## EXERCISE BRIEF:
The expected answer is the set of lines in the data below between the line holding "Task: estimate the SCAN" and the line holding "A: The lowest", inclusive, written out exactly.

[[ SOURCE MATERIAL, beginning ]]

DFT results

Measurements on YRh2 (Fd-3m) find a = 7.459 Å (C15 Cu2Mg type).
Task: estimate the PBEsol result for YRh2 (space group Fd-3m).
Answer: lattice constant a 7.447 Å, D_calc 9.478 g/cm^3, mean nearest-neighbour distance 2.785 Å, shortest center-to-vertex distance in the Y coordination polyhedron 3.088 Å and maximum first-shell bond length around yttrium 3.225 Å

Q: What does PBEsol give for a freestanding sheet of ordered Sn0.5Ge0.5Bi2Se4?
A: The average electron effective mass is 0.11 m0.

Q: What does PBE give for Ta3W2C5 (space group Immm) (+0.5% biaxial strain in the (001) plane)?
A: The V/N is 11.0 Å³/atom.

Task: estimate the PBE result for WRe (space group Cmmm) (+1% biaxial strain in the (100) plane).
Answer: DOS within ~0.2 eV of E_F 0.859 states/eV per atom, ⟨v_F⟩ 6.654 10⁵ m/s, elastic strain energy 4.426 meV atom⁻¹ and mean biaxial stress (tension positive) 4.245 GPa

Q: What does revTPSS give for ordered Cd0.75Zn0.25S0.75Se0.25 (space group R3m) (remark: doubtful: it includes the strain energy of another functional's geometry)?
A: The E_f is -0.58 eV per atom.

In the lab, unstrained BAs (cubic (zinc blende), F-43m) shows a band gap of 1.82 eV (single crystal, 300 K, UV-visible absorption).
Task: estimate the GW (G₀W₀@PBE) result for boron monoarsenide (space group F-43m) (on the lattice of BP).
Answer: computed electronic band gap 1.61 eV

Task: estimate the GFN1-xTB (tight binding) result for ordered In0.75Al0.25N (space group R3m) (+1.6% biaxial strain in the (0001) plane, other dimensions held).
Answer: elastic strain energy 4.602 meV atom⁻¹ and mean biaxial stress (tension positive) 2.762 GPa

Q: What does PBE give for ordered PbZr0.5Hf0.5O3 (space group Pmm2) (+0.8% uniaxial strain along [001])?
A: The elastic strain energy is 0.237 meV atom⁻¹ and the uniaxial stress (tension positive) is 0.801 GPa.

Q: What does HSE06@PBE give for a sheet of Cd3Pb2SiCl18?
A: The computed electronic band gap is 2.71 eV.

Experiment gives Fe2H3P3O9 (P63/m) a volume of 12.07 Å³/atom (293 K, diffraction).
Task: estimate the MACE-MPA-0 (machine-learned potential) result for Fe2H3P3O9 (space group P6_3/m) (remark: not the ground state).
Answer: V/N 13.3 Å³/atom

Q: What does PBEsol give for ZrWN2 (space group P4/mmm)?
A: The DOS within ~0.2 eV of E_F is 0.504 states/eV per atom and the ⟨v_F⟩ is 6.255 10⁵ m/s.

Task: estimate the PBE result for CrVO4-type PVO4 (spins ferromagnetic) (remark: doubtful: it includes the strain energy of another functional's geometry).
Answer: E_f -2.21 eV per atom

Q: What does PBE give for RuNbO4 (space group Cmmm)?
A: The V/N is 11.5 Å³/atom.

Task: estimate the SCAN result for PtMoS4 (space group Imma).
Answer: V/N 20.0 Å³/atom

Q: What does AM05 give for LiBa2LaTi4O12 (space group I4/mmm) (remark: doubtful: it includes the strain energy of another functional's geometry)?
A: The E_f is -3.18 eV per atom.

Q: What does optB88-vdW give for Ba2ZrPbO6 (space group I4/m) (remark: doubtful)?
A: The harmonic mean of the directional hole effective masses is 2.894 m0.

Measurements on Al2O3 (C2/m) find a = 11.795, b = 2.91, c = 5.621 Å (powder, diffraction structure refinement, on the paper's own axes). Measurements on unstrained Al2O3 (θ, monoclinic, C2/m) find a density of 3.56 g/cm³.
Q: What does PBE give for theta-Al2O3 (space group C2/m) (+1% biaxial strain in the (001) plane)?
A: The lattice constant a is 12.05 Å, the lattice parameter b is 2.971 Å, the unit cell dimension c is 5.647 Å, the D_calc is 3.456 g/cm^3, the mean nearest-neighbour distance is 1.807 Å and the shortest center-to-vertex distance in the O coordination polyhedron is 1.771 Å.

Task: estimate the PBE result for CrNBr (space group Cmmm) (at 6 GPa).
Answer: DOS within ~0.2 eV of E_F 0.482 states/eV per atom and near-E_F spin polarization 70.47 %

Task: estimate the AM05 result for MnCoAs (space group P4/nmm) (+2% biaxial strain in the (001) plane).
Answer: net magnetic moment μ 1.05 μB/atom

Task: estimate the PBEsol result for PbGe2C (space group R3m) (-1.6% biaxial strain in the (11-20) plane).
Answer: unit cell dimension c 18.81 Å, D_calc 7.503 g/cm^3, mean nearest-neighbour distance 2.161 Å, shortest center-to-vertex distance in the C coordination polyhedron 1.961 Å, maximum first-shell bond length around carbon 1.961 Å and strain along the (11-20) plane normal 0.934 %

Q: What does PET-OMat-S (machine-learned potential) give for ordered Sc0.5In0.5N (space group P-6m2) (+3.6% uniaxial strain along [0001], other dimensions held)?
A: The lowest zone-center optical phonon frequency (negative if imaginary) is -136.8 cm^-1.

Task: estimate the PBE result for W7Mo (space group P-4m2) (+0.8% uniaxial strain along [001]).
Answer: mean strain normal to the load axis -0.157 %

Q: What does PBE+D3(BJ) give for ordered WS1.25Se0.75 (space group Pm) (Pm order with 55% unlike pairs)?
A: The E_f is -0.80 eV per atom.

Q: What does SCAN give for Li2ZnSnH8 (space group P-1) (at 5 GPa)?
A: The computed direct gap E_g,dir is 2.219 eV.

Q: What does PBEsol give for ordered Cd0.75Hg0.25S0.75Se0.25 (space group Pm)?
A: The bulk elastic modulus is 58 GPa.

Task: estimate the revPBE result for FeCo2Pt (space group P2/m) (+3.38% shear strain between [010] and [100]).
Answer: DOS within ~0.2 eV of E_F 0.897 states/eV per atom, ⟨v_F⟩ 2.976 10⁵ m/s, near-E_F spin polarization -62.85 % and maximum spin magnetic moment on a single atom 2.717 Bohr magnetons

Q: What does PBE give for Mn2Co4GaSn (space group R-3m) (remark: doubtful: it includes the strain energy of another functional's geometry)?
A: The E_f is -0.15 eV per atom.

Q: What does PBEsol give for calcium ruthenium trioxide (space group I4/mcm)?
A: The net magnetic moment μ is 0.07 μB/atom.

Task: estimate the PBEsol result for CuC6 (space group P6/mmm).
Answer: D_calc 3.725 g/cm^3, mean nearest-neighbour distance 1.556 Å, lattice constant a 4.328 Å and mean bond length between the Cu site and its 12 nearest neighbours 2.363 Å

Q: What does Stillinger-Weber (force field) give for a sheet of Mo2SeS3 (+0.8% biaxial strain in its plane) (remark: without LO-TO splitting)?
A: The top zone-centre optical mode is 498 cm^-1.

Q: What does PBE give for PtNiGeSi (space group Pm) (+1% biaxial strain in the (010) plane)?
A: The DOS within ~0.2 eV of E_F is 0.373 states/eV per atom, the elastic strain energy is 1.617 meV atom⁻¹ and the mean biaxial stress (tension positive) is 1.804 GPa.

Task: estimate the PBE+D3(BJ) result for MgCuPI (space group R3m).
Answer: D_calc 4.608 g/cm^3, mean nearest-neighbour distance 2.545 Å, lattice constant a 3.873 Å, unit cell dimension c 20.45 Å and mean bond length between the I site and its 3 nearest neighbours 2.873 Å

[[ SOURCE MATERIAL, end ]]

## ANSWER BOX:
Task: estimate the SCAN result for PtMoS4 (space group Imma).
Answer: V/N 20.0 Å³/atom

Q: What does AM05 give for LiBa2LaTi4O12 (space group I4/mmm) (remark: doubtful: it includes the strain energy of another functional's geometry)?
A: The E_f is -3.18 eV per atom.

Q: What does optB88-vdW give for Ba2ZrPbO6 (space group I4/m) (remark: doubtful)?
A: The harmonic mean of the directional hole effective masses is 2.894 m0.

Measurements on Al2O3 (C2/m) find a = 11.795, b = 2.91, c = 5.621 Å (powder, diffraction structure refinement, on the paper's own axes). Measurements on unstrained Al2O3 (θ, monoclinic, C2/m) find a density of 3.56 g/cm³.
Q: What does PBE give for theta-Al2O3 (space group C2/m) (+1% biaxial strain in the (001) plane)?
A: The lattice constant a is 12.05 Å, the lattice parameter b is 2.971 Å, the unit cell dimension c is 5.647 Å, the D_calc is 3.456 g/cm^3, the mean nearest-neighbour distance is 1.807 Å and the shortest center-to-vertex distance in the O coordination polyhedron is 1.771 Å.

Task: estimate the PBE result for CrNBr (space group Cmmm) (at 6 GPa).
Answer: DOS within ~0.2 eV of E_F 0.482 states/eV per atom and near-E_F spin polarization 70.47 %

Task: estimate the AM05 result for MnCoAs (space group P4/nmm) (+2% biaxial strain in the (001) plane).
Answer: net magnetic moment μ 1.05 μB/atom

Task: estimate the PBEsol result for PbGe2C (space group R3m) (-1.6% biaxial strain in the (11-20) plane).
Answer: unit cell dimension c 18.81 Å, D_calc 7.503 g/cm^3, mean nearest-neighbour distance 2.161 Å, shortest center-to-vertex distance in the C coordination polyhedron 1.961 Å, maximum first-shell bond length around carbon 1.961 Å and strain along the (11-20) plane normal 0.934 %

Q: What does PET-OMat-S (machine-learned potential) give for ordered Sc0.5In0.5N (space group P-6m2) (+3.6% uniaxial strain along [0001], other dimensions held)?
A: The lowest zone-center optical phonon frequency (negative if imaginary) is -136.8 cm^-1.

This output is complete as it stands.